Al-Nusra - the Al-Qaeda associated Islamic rebels fighting the government forces in Syria, have been funded by the US and UK for over 2 years.

The governments of the US and UK, in declaring that Assad has been responsible for the recent chemiocal attack in Syria provide absolutely no evidence for this assertion, discounting any possibility that it might have infact been some element within the rebels responsible for the chemical attack in Syria a few days ago. Why would the Syrian regime undertake such an attack a few days before UN inspectors were due to visit? Even the BBC questioned this logic at the time of it's reporting.


UK Seeks to Further Fund, Arm Al Qaeda Collaborator Moaz al-Khatib
Ref:  http://landdestroyer.blogspot.co.uk/2013/03/uk-seeks-to-further-fund-arm-al-qaeda.html

March 4, 2013 (LD) - Resorting to name-calling, the United Kingdom's legitimacy slumped further still as it stubbornly maintained its support for terrorists attempting to overthrow the Syrian government, now unsuccessfully for over 2 years. Unlike in Libya where NATO was able to militarily intervene directly and overthrow the Libyan government before the public realized the so-called "rebels" were in fact the US State Department, United Nations, and the UK Home Office (page 5, .pdf)-listed Al Qaeda terrorist organization, the Libyan Islamic Fighting Group (LIFG), the West's assault on Syria has dragged on much longer.

So long in fact, that the entire world is now acutely aware of the so-called "rebels," their overt affiliations and membership amongst Al Qaeda, the serial atrocities they've committed, and the draconian, barbaric sectarian (and quite "undemocratic") rule they plan on imposing, already on display in northern Syria where extremist cleric, Moaz al-Khatib, designated by the West as the "opposition leader," recently visited.

════════

Problem details: Explain why, according to the text on Syria above, the world has become "acutely aware" of the Syrian rebels while their fight is still going on, unlike in the case of Libya. Use one to three sentences.

Data segment:
════════

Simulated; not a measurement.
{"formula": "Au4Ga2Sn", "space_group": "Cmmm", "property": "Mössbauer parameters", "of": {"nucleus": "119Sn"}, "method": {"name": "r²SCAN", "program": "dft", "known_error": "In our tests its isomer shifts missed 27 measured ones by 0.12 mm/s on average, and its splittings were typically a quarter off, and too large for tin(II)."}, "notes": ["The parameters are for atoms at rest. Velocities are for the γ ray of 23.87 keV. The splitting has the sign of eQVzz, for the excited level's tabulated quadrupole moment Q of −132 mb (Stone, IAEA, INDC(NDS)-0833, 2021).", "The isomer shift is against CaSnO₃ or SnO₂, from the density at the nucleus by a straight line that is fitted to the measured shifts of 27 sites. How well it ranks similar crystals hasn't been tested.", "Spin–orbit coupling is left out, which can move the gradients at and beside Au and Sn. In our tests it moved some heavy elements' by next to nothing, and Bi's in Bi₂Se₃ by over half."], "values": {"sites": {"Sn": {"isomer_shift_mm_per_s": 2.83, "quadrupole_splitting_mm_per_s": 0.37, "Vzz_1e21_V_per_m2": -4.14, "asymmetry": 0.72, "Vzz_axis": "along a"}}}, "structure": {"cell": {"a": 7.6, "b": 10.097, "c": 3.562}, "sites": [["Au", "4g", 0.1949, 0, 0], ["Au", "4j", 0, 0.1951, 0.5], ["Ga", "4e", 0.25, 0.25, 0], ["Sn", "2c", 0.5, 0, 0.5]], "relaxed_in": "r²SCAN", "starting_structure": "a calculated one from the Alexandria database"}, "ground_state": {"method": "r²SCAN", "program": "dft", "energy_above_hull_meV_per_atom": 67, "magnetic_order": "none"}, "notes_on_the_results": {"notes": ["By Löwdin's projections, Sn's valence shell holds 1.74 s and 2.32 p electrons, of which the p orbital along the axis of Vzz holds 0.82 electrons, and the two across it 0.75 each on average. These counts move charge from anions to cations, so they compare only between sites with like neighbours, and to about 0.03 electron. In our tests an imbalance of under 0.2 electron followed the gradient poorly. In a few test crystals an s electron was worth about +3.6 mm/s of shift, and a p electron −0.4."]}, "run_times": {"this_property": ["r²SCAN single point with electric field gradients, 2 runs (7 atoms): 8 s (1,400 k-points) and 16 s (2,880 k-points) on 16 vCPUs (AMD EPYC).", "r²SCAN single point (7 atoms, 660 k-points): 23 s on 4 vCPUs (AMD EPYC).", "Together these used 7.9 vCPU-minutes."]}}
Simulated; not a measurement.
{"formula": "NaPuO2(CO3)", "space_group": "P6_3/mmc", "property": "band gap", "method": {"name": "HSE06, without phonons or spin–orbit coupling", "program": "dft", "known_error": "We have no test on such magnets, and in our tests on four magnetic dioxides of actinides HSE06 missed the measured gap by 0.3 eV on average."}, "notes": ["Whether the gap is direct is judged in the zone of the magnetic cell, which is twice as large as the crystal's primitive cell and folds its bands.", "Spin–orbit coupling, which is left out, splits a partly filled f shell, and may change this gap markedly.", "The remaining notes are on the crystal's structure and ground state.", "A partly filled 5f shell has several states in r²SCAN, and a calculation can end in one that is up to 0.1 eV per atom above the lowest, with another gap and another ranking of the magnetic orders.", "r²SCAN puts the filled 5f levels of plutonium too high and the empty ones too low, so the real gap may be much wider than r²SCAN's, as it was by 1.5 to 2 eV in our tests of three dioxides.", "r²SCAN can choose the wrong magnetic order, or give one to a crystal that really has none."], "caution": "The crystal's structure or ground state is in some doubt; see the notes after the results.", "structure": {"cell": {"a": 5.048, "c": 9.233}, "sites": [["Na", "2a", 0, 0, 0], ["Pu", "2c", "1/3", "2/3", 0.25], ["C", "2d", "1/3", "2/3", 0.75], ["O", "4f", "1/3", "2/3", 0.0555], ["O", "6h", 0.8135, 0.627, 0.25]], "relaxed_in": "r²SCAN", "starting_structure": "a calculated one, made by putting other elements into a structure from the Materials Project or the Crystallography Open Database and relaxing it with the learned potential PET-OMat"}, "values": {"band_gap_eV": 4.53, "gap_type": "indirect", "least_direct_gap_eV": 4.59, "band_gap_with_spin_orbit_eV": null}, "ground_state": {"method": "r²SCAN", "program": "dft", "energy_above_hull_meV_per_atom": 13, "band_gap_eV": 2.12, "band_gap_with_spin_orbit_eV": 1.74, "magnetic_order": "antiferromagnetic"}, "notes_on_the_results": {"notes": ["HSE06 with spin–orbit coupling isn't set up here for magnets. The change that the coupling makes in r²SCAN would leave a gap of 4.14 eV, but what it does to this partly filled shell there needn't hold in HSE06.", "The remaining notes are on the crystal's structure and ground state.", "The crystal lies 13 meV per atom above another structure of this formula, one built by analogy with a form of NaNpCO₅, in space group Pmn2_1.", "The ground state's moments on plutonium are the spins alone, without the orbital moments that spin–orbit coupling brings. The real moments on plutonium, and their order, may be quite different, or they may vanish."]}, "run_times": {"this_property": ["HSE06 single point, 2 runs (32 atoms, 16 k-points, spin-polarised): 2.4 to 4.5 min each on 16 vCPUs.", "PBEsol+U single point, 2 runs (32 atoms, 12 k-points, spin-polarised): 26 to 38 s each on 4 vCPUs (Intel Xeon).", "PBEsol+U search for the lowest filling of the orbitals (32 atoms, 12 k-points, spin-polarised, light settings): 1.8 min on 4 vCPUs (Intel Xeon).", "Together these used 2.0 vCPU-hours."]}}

════════

Solution for this problem: The conflict in Syria has lasted much longer. The text claims that in Libya, NATO intervened directly and overthrew the government before the public realized who the rebels were. It argues that the attempt to overthrow the Syrian government, unsuccessful for over two years, has dragged on long enough for the world to learn about the rebels there.